If crime writing is your genre, do read this excellent book. It won’t disappoint. I really enjoyed it.
Profile Image for Susan Keefe.
Author 11 books58 followers
April 20, 2013
Wartime Paris and the life of a serial killer

When we think of the war years our focus tends to be with the horrors of wartime battles, and it is easy to forget that for ordinary people in occupied lands other crimes still happened.

In Paris, under occupation, the French people remained strong. Their ability to keep quiet and forget incidents when convenient was very necessary, and the resistance managed to save many thousands of people because of this. However, under this cloak of secrecy, other crimes were committed, but none as horrendous as the mass murders committed by Dr. Marcel Petiot even now France’s most notorious serial killer.

This book is a thoroughly researched and an interesting study into the life of this serial killer. In its pages, we discover the making of the man, his relationships, and how he evolved into the cold, callous monster he became.

The detailed descriptions of life in Paris at this time and the thoughts and lives of its people make it a fascinating read for anyone with a love of wartime history.

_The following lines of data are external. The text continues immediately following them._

Machine-learning estimates

Calculations on Zn0.75Cd0.25S0.625Te0.375/Al0.9375Ga0.0625As on Ge(110) with ML-HSE06 with spin–orbit coupling (remark: this method failed a lab check) yield a conduction-band offset (Al₀.₉₃₇₅Ga₀.₀₆₂₅As minus Zn₀.₇₅Cd₀.₂₅S₀.₆₂₅Te₀.₃₇₅) of 0.26 eV.
With ML-HSE06 with spin–orbit coupling, we obtain for the interface of In₀.₇₅Ga₀.₂₅As with GaSb on AlAs₀.₅₆₂₅Sb₀.₄₃₇₅(001) (remark: this method failed a lab check) a conduction-band offset (GaSb minus In₀.₇₅Ga₀.₂₅As) of 0.97 eV.
Calculations on the interface of In₀.₃₇₅Al₀.₃₁₂₅Ga₀.₃₁₂₅P with Al₀.₈₁₂₅Ga₀.₁₈₇₅As on GaAs(110) with ML-HSE06 with spin–orbit coupling (remark: this method failed a lab check) yield a conduction-band offset (Al₀.₈₁₂₅Ga₀.₁₈₇₅As minus In₀.₃₇₅Al₀.₃₁₂₅Ga₀.₃₁₂₅P) of -0.02 eV.
With ML-HSE06 with spin–orbit coupling, we obtain for Zn0.1875Mg0.8125S/Ge on In0.1875Al0.6875Ga0.125P(110) (remark: this method failed a lab check) a conduction-band offset (Ge minus Zn₀.₁₈₇₅Mg₀.₈₁₂₅S) of -0.48 eV.
Calculations on the interface of In₀.₃₇₅Ga₀.₆₂₅As with AlAs₀.₆₈₇₅P₀.₃₁₂₅ on GaAs(001) with ML-HSE06 with spin–orbit coupling (remark: this method failed a lab check) yield a conduction-band offset (AlAs₀.₆₈₇₅P₀.₃₁₂₅ minus In₀.₃₇₅Ga₀.₆₂₅As) of 0.29 eV.
With ML-HSE06 with spin–orbit coupling, we obtain for Zn0.625Mg0.375S0.9375Te0.0625/GaAs on GaAs(001) (remark: this method failed a lab check) a conduction-band offset (GaAs minus Zn₀.₆₂₅Mg₀.₃₇₅S₀.₉₃₇₅Te₀.₀₆₂₅) of -0.26 eV.
With ML-HSE06 with spin–orbit coupling, we obtain for the interface of In₀.₅Al₀.₅Sb with InAs on In₀.₂₅Al₀.₇₅Sb(001) (remark: this method failed a lab check) a conduction-band offset (InAs minus In₀.₅Al₀.₅Sb) of -1.32 eV.
Calculations on the interface of GaAs with In₀.₂₅Ga₀.₇₅As₀.₂₅Sb₀.₇₅ on InP(110) with ML-HSE06 with spin–orbit coupling (remark: this method failed a lab check) yield a conduction-band offset (In₀.₂₅Ga₀.₇₅As₀.₂₅Sb₀.₇₅ minus GaAs) of 0.48 eV.
With ML-HSE06 with spin–orbit coupling, we obtain for the interface of MgS₀.₄₃₇₅Se₀.₅₆₂₅ with ZnSe on GaAs(001) (remark: this method failed a lab check) a conduction-band offset (ZnSe minus MgS₀.₄₃₇₅Se₀.₅₆₂₅) of -0.43 eV.
Calculations on In0.625Al0.375As0.625Sb0.375/GaAs0.0625P0.9375 on GaAs(001) with ML-HSE06 with spin–orbit coupling (remark: this method failed a lab check) yield a conduction-band offset (GaAs₀.₀₆₂₅P₀.₉₃₇₅ minus In₀.₆₂₅Al₀.₃₇₅As₀.₆₂₅Sb₀.₃₇₅) of 0.14 eV.
Calculations on the interface of GaAs₀.₅P₀.₅ with In₀.₄₃₇₅Al₀.₅₆₂₅As₀.₁₈₇₅P₀.₈₁₂₅ on In₀.₂₅Ga₀.₇₅As(001) with ML-HSE06 with spin–orbit coupling (remark: this method failed a lab check) yield a conduction-band offset (In₀.₄₃₇₅Al₀.₅₆₂₅As₀.₁₈₇₅P₀.₈₁₂₅ minus GaAs₀.₅P₀.₅) of 0.01 eV.
Calculations on the interface of In₀.₇₅Ga₀.₂₅As with Al₀.₁₂₅Ga₀.₈₇₅As on GaAs(001) with ML-HSE06 with spin–orbit coupling (remark: this method failed a lab check) yield a conduction-band offset (Al₀.₁₂₅Ga₀.₈₇₅As minus In₀.₇₅Ga₀.₂₅As) of 0.61 eV.
Calculations on InAs/Al0.125Ga0.875As0.0625Sb0.9375 on Al0.1875Ga0.8125Sb(001) with ML-HSE06 with spin–orbit coupling (remark: this method failed a lab check) yield a conduction-band offset (Al₀.₁₂₅Ga₀.₈₇₅As₀.₀₆₂₅Sb₀.₉₃₇₅ minus InAs) of 0.89 eV.
With ML-HSE06 with spin–orbit coupling, we obtain for the interface of Ge₀.₈₇₅Sn₀.₁₂₅ with Si₀.₂₅Ge₀.₇₅ on Ge(110) (remark: this method failed a lab check) a conduction-band offset (Si₀.₂₅Ge₀.₇₅ minus Ge₀.₈₇₅Sn₀.₁₂₅) of 0.16 eV.
With ML-HSE06 with spin–orbit coupling, we obtain for the interface of In₀.₂₅Ga₀.₇₅N with In₀.₀₆₂₅Ga₀.₉₃₇₅N on Al₀.₁₈₇₅Ga₀.₈₁₂₅N(0001) (remark: this method failed a lab check) a conduction-band offset (In₀.₀₆₂₅Ga₀.₉₃₇₅N minus In₀.₂₅Ga₀.₇₅N) of 0.51 eV.
Calculations on the interface of AlAs₀.₈₇₅Sb₀.₁₂₅ with InP on InP(110) with ML-HSE06 with spin–orbit coupling (remark: this method failed a lab check) yield a conduction-band offset (InP minus AlAs₀.₈₇₅Sb₀.₁₂₅) of -0.48 eV.
With ML-HSE06 with spin–orbit coupling, we obtain for the interface of Zn₀.₃₁₂₅Cd₀.₆₈₇₅Te with CdSe₀.₅Te₀.₅ on GaSb(001) (remark: this method failed a lab check) a conduction-band offset (CdSe₀.₅Te₀.₅ minus Zn₀.₃₁₂₅Cd₀.₆₈₇₅Te) of -0.60 eV.
Calculations on the interface of In₀.₅Ga₀.₅As₀.₇₅Sb₀.₂₅ with In₀.₅Ga₀.₅As₀.₆₈₇₅Sb₀.₃₁₂₅ on GaSb(001) with ML-HSE06 with spin–orbit coupling (remark: this method failed a lab check) yield a conduction-band offset (In₀.₅Ga₀.₅As₀.₆₈₇₅Sb₀.₃₁₂₅ minus In₀.₅Ga₀.₅As₀.₇₅Sb₀.₂₅) of 0.05 eV.
With ML-HSE06 with spin–orbit coupling, we obtain for In0.375Al0.1875Ga0.4375As0.5625Sb0.4375/In0.625Al0.25Ga0.125Sb on GaSb(001) (remark: this method failed a lab check) a conduction-band offset (In₀.₆₂₅Al₀.₂₅Ga₀.₁₂₅Sb minus In₀.₃₇₅Al₀.₁₈₇₅Ga₀.₄₃₇₅As₀.₅₆₂₅Sb₀.₄₃₇₅) of 0.50 eV.
Calculations on In0.5625Ga0.4375As/GaAs on In0.375Al0.625As(001) with ML-HSE06 with spin–orbit coupling (remark: this method failed a lab check) yield a conduction-band offset (GaAs minus In₀.₅₆₂₅Ga₀.₄₃₇₅As) of 0.29 eV.
Calculations on the interface of In₀.₈₁₂₅Ga₀.₁₈₇₅As₀.₃₁₂₅P₀.₆₈₇₅ with AlAs₀.₆₂₅Sb₀.₃₇₅ on InSb(001) with ML-HSE06 with spin–orbit coupling (remark: this method failed a lab check) yield a conduction-band offset (AlAs₀.₆₂₅Sb₀.₃₇₅ minus In₀.₈₁₂₅Ga₀.₁₈₇₅As₀.₃₁₂₅P₀.₆₈₇₅) of 0.70 eV.
With ML-HSE06 with spin–orbit coupling, we obtain for In0.375Ga0.625As/In0.8125Ga0.1875As0.5P0.5 on InP(001) (remark: this method failed a lab check) a conduction-band offset (In₀.₈₁₂₅Ga₀.₁₈₇₅As₀.₅P₀.₅ minus In₀.₃₇₅Ga₀.₆₂₅As) of 0.10 eV.
With ML-HSE06 with spin–orbit coupling, we obtain for Hg0.6875Cd0.3125Te/Zn0.125Cd0.125Mg0.75Te on CdTe(001) (remark: this method failed a lab check) a conduction-band offset (Zn₀.₁₂₅Cd₀.₁₂₅Mg₀.₇₅Te minus Hg₀.₆₈₇₅Cd₀.₃₁₂₅Te) of 1.56 eV.
Calculations on the interface of AlAs₀.₆₂₅P₀.₃₇₅ with GaAs₀.₀₆₂₅Sb₀.₉₃₇₅ on InP(001) with ML-HSE06 with spin–orbit coupling (remark: this method failed a lab check) yield a conduction-band offset (GaAs₀.₀₆₂₅Sb₀.₉₃₇₅ minus AlAs₀.₆₂₅P₀.₃₇₅) of 0.45 eV.
Calculations on Zn0.4375Cd0.5625Se/In0.6875Al0.25Ga0.0625As0.9375Sb0.0625 on Cd0.375Mg0.625S0.125Se0.6875Te0.1875(001) with ML-HSE06 with spin–orbit coupling (remark: this method failed a lab check) yield a conduction-band offset (In₀.₆₈₇₅Al₀.₂₅Ga₀.₀₆₂₅As₀.₉₃₇₅Sb₀.₀₆₂₅ minus Zn₀.₄₃₇₅Cd₀.₅₆₂₅Se) of -0.10 eV.
Calculations on the interface of In₀.₃₁₂₅Al₀.₄₃₇₅Ga₀.₂₅N with GaN on GaSb(0001) with ML-HSE06 with spin–orbit coupling (remark: this method failed a lab check) yield a conduction-band offset (GaN minus In₀.₃₁₂₅Al₀.₄₃₇₅Ga₀.₂₅N) of 0.04 eV.
With ML-HSE06 with spin–orbit coupling, we obtain for the interface of In₀.₆₂₅Ga₀.₃₇₅As with AlAs on InP(110) (remark: this method failed a lab check) a conduction-band offset (AlAs minus In₀.₆₂₅Ga₀.₃₇₅As) of 0.77 eV.
Calculations on AlAs0.1875P0.8125/In0.6875Ga0.3125P on GaAs(001) with ML-HSE06 with spin–orbit coupling (remark: this method failed a lab check) yield a conduction-band offset (In₀.₆₈₇₅Ga₀.₃₁₂₅P minus AlAs₀.₁₈₇₅P₀.₈₁₂₅) of 0.20 eV.
With ML-HSE06 with spin–orbit coupling, we obtain for Si0.65625Ge0.21875Sn0.125/Si on InP0.8125Sb0.1875(001) (remark: this method failed a lab check) a conduction-band offset (Si minus Si₀.₆₅₆₂₅Ge₀.₂₁₈₇₅Sn₀.₁₂₅) of -0.27 eV.
Calculations on the interface of Cd₀.₉₃₇₅Mg₀.₀₆₂₅Te with InSb on Zn₀.₁₈₇₅Cd₀.₈₁₂₅Te(001) with ML-HSE06 with spin–orbit coupling (remark: this method failed a lab check) yield a conduction-band offset (InSb minus Cd₀.₉₃₇₅Mg₀.₀₆₂₅Te) of -0.47 eV.
With ML-HSE06 with spin–orbit coupling, we obtain for the interface of In₀.₀₆₂₅Al₀.₉₃₇₅Sb with Al₀.₃₇₅Ga₀.₆₂₅Sb on In₀.₂₅Ga₀.₇₅Sb(001) (remark: this method failed a lab check) a conduction-band offset (Al₀.₃₇₅Ga₀.₆₂₅Sb minus In₀.₀₆₂₅Al₀.₉₃₇₅Sb) of -0.29 eV.
With ML-HSE06 with spin–orbit coupling, we obtain for Al0.5625Ga0.4375As0.1875Sb0.8125/In0.0625Al0.25Ga0.6875As0.1875Sb0.8125 on GaSb(110) (remark: this method failed a lab check) a conduction-band offset (In₀.₀₆₂₅Al₀.₂₅Ga₀.₆₈₇₅As₀.₁₈₇₅Sb₀.₈₁₂₅ minus Al₀.₅₆₂₅Ga₀.₄₃₇₅As₀.₁₈₇₅Sb₀.₈₁₂₅) of -0.35 eV.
According to an ML model of a dielectric-dependent hybrid with spin–orbit coupling, the β-AlIn0.25Ga0.75O3/β-(In0.125Ga0.875)2O3 heterojunction grown on β-Al1.25In0.5Ga0.25O3(010) (remark: this method failed a lab check) has a valence band offset Ev(β-AlIn0.25Ga0.75O3) − Ev(β-In0.25Ga1.75O3) of -0.05 eV. At the ML-r2SCAN and HSE06 level, the strontium thulium oxide SrTm2O4 in Pnma, no. 62 shows a static dielectric constant of 16.7. At the ML model of a dielectric-dependent hybrid with spin–orbit coupling level, La0.5Bi0.5ScO3/NaSbO3 on NaTa0.5Sb0.5O3(001) (remark: this method failed a lab check) shows a conduction band offset Ec(NaSbO3) − Ec(La0.5Bi0.5ScO3) of -1.87 eV. According to ML-r2SCAN, C12H19N3O5 in C2 has a conduction-band effective mass of 8.8 m₀. According to ML-r2SCAN and r2SCAN+rVV10, the cesium cadmium arsenide CsCdAs in P4/nmm, no. 129 has a static dielectric constant of 14.9. At the ML-r2SCAN level, Be3Ti deposited on amorphous HfSiO4, with 2 interfacial O atoms per nm² (remark: a learned potential made the glass) shows a work of adhesion Wad for rigid separation of 2.43 J/m^2. At the ML-r2SCAN+rVV10 level, amorphous La97Ba3 oxide (remark: a learned potential made the glass) shows a material density of 6.15 g/cm^3. At the ML-r2SCAN level, Sr12ScMn3Al2Si5 in P4mm, no. 99 shows a G of 21.6 GPa. At the ML-PBEsol with spin–orbit coupling level, AlSb2Te4 in R-3m, no. 166 shows a bulk resistivity at room temperature of 110 μΩ·cm. At the ML-r2SCAN+U and HSE06 level, the nickel chromium oxide Ni3Cr2O6 in C2/m, no. 12 shows a static dielectric constant of 10.3. At the ML-r2SCAN level, crystalline Ta3Hf deposited on amorphous ZrO2 (remark: a learned potential made the glass; this method failed a lab check) shows an effective work function (EWF) of 3.65 eV. At the ML-r2SCAN level, Y6CdTl5 in Cmmm shows a plasma frequency of 3.14 eV. According to ML-r2SCAN, the (1 1 1) face of Cs2AgSbCl6 (cesium silver antimony chloride) in Fm-3m, no. 225 has a surface energy γ of 0.17 J/m^2. According to ML-r2SCAN, Bi3Mn on amorphous HfO2 (remark: a learned potential made the glass) has a work of adhesion Wad for rigid separation of 0.21 J/m^2. According to ML-r2SCAN, Sr6Al6As5P7 in I-4m2 has a formation energy of -0.96 eV atom⁻¹. According to ML-r2SCAN+rVV10 with HSE06 band edges, hexagonal Ti2GaC (0001)/orthorhombic AlTaO4 (010) (remark: this method failed a lab check) has a Schottky barrier height for electrons of 0.40 eV. According to ML-r2SCAN, Cs4BiB3O8 in P-31c, no. 163 has a static dielectric constant of 11.2. According to ML-r2SCAN, Cu2SbVS4 in P-6m2, no. 187 has a plasma frequency of 1.67 eV. At the ML-HSE06 level, K2FrScCl6 in R3 shows an estimated band gap of 5.80 eV. At the ML-r2SCAN level, the SrPd(SO4)2(3-1-21) surface in R-3, no. 148 shows an ionization energy of 7.04 eV. At the ML-r2SCAN level, the barium molybdenum oxide Ba2MoO5 in Pnma, no. 62 shows a lattice contribution to the thermal conductivity at 300 K (directional average, single isotope per element, r2SCAN + BTE) of 1.43 W m-1 K-1. According to an ML model of the study of adsorption in HSE06+D4 (starting from r2SCAN's structures), the Ba4Be4In4CO16(0 1 0) surface in P1, no. 1 has an adsorption energy ΔE_F calculated with HSE06+D4 of 0.17 eV. At the ML-r2SCAN+rVV10 level, the potassium calcium cobalt germanide K2Ca3Co8Ge8 in I4/mmm, no. 139 shows a formation energy of -0.28 eV atom⁻¹. According to ML-PBEsol, GaPtSi2Sc in P4/mmm, no. 123 has a formation energy of -0.64 eV atom⁻¹. According to ML-r2SCAN, the (2 0 1) face of Sc4Pd5Pt intermetallic in C2/m, no. 12 has a work function Φ of 3.75 eV. According to ML-r2SCAN+rVV10 with HSE06 band edges, the HfSiO4 (101)/Os (0001) interface has a Schottky barrier height for electrons of 3.99 eV. According to ML-HSE06, a Cl substitutional on S in silver niobium sulfide Ag3NbS4 in P-43m, no. 215 (remark: further charges may be stable) has an acceptor level (-1/0) above Ev of 2.07 eV. According to ML-r2SCAN, TbHf15Ta16Ga16 intermetallic in P-3m1, no. 164 has a compression modulus of 148 GPa. At the ML-r2SCAN level, the (0001) surface of WCr7 in R-3m shows a work function Φ of 4.17 eV. According to ML-r2SCAN, the cobalt ruthenium aluminum silicide CoRuAlSi in Pmmm, no. 47 has a bulk resistivity at room temperature of 6.4 μΩ·cm. At the ML-r2SCAN level, FeSiNi2Ir2Pt in Ima2, no. 46 shows a plasma frequency of 3.10 eV. At the ML-r2SCAN+rVV10 level, the PtSi (011)/Rh (001) interface (remark: this method failed a lab check) shows a work of separation W_sep of 4.19 J/m^2.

In conclusion, this book makes you yearn to be able to wander down those same streets now, look at the locations and imagine being there then, stepping into the scenes which the author has so clearly laid before you.
Profile Image for J.J. Toner.
Author 54 books138 followers
November 21, 2014
This is a fascinating account of Dr Marcel Petiot, a real-life serial killer who lived in Paris during the Second World War. Convincing rich people that he could smuggle them out of occupied France, together with their wealth, to Argentina, gave him the opportunity to kill and rob hundreds. When the bodies were discovered in a lime pit in the basement of one of his houses he claimed that he was with the Resistance, killing Gestapo agents and their collaborators. Some believed he was murdering people on behalf of the Gestapo. Either way, no one was prepared to come to the attention of the Gestapo, and the doctor continued his nefarious activities unhindered.

The book I read was written by Marylin Z. Tomlins. I have no idea why Greg Smalley's name is attached to this book on Goodreads.

JJ
Profile Image for Sprout.
15 reviews3 followers
July 30, 2011
Crazy amazing true story of a serial killer, Marcel Petiot, during WWII France.